BEGIN Quoted passage

THE presentation of the Ray Tonkin Volunteer of the Year award by Heritage Victoria to Peter Synan for his lifetime of service came as a complete surprise to the Sale historian.
“I was unaware of any such award until (last) Thursday night; I thought I was going down for a lecture,” he said.
Mr Synan, a former history teacher at Sale High School, was also City of Sale mayor in the 1970s and 1980s.
He has always had a passion for local history, relishing the opportunity to delve deeper and shine a light on the unexpected.
He has written more than a dozen books, on topics as varied as the history of Sale’s shipping businesses, to, most recently, a history of St Patrick’s College in Sale.
His efforts have led to a deeper understanding of the area by locals and has led to finding new uses for spaces, which he said should be a priority.
“The Swing Bridge is a favourite of mine; I was mayor of Sale for the centenary in 1983,” he said.
“I’ve made a study of swing bridges in Australia, and to a limited extent around the world, and I’ve made a special effort, without great success, to have it listed on the National Heritage List, through the Shire of Wellington.
“So far it hasn’t got up, but time is on its side.
“It’s a brilliant design, so simple but so brilliant.”

END Quoted passage

Exercise objective: In the article on Peter Synan's volunteer award, what did Synan think he was going down for on the night he received it?

BEGIN Material supplied

1. GeBi2Se4 (I-4m2): DFT-PBEsol V/N 27 Å3/atom
2. Ni4PdCo3 (Pmm2): PET-OMat-S (machine-learned potential) V/N 11 Å3/atom
3. GaSc3Mg2O8 (R-3m): SevenNet-0 (machine-learned potential) V/N 12 Å3/atom
4. C12H6N2O2S2 (P21/c), P = 6 GPa: rVV10 V/N 9 Å3/atom [measured: C12H6N2O2S2 (P21/c) at ambient pressure: volume 11.47 Å³/atom (171 K, diffraction)]
5. PdCuN2 (I-42d): DFT-r2SCAN V/N 12 Å3/atom
6. CuCoRu2Ta4 (Amm2): PET-OMat-S (machine-learned potential) V/N 15 Å3/atom
7. Ni7Cu5 (P3m1): PET-OMat-S (machine-learned potential) V/N 11 Å3/atom
8. Hg3MgSe3Te (P3m1): PET-OMAD-S+D3(BJ) (machine-learned potential) V/N 29 Å3/atom
9. InNi2La2 (P4/mbm), (100) biaxial strain, ε = +3.6%: MACE-MPA-0 (machine-learned potential) V/N 24 Å3/atom
10. In5IrHf (P4/mmm): HISS V/N 21 Å3/atom
11. Bi4In2CuNi (P3m1): DFT-PBEsol V/N 25 Å3/atom
12. RuTi3 (Fm-3m): AM05 V/N 15 Å3/atom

END Material supplied

Solution: A lecture.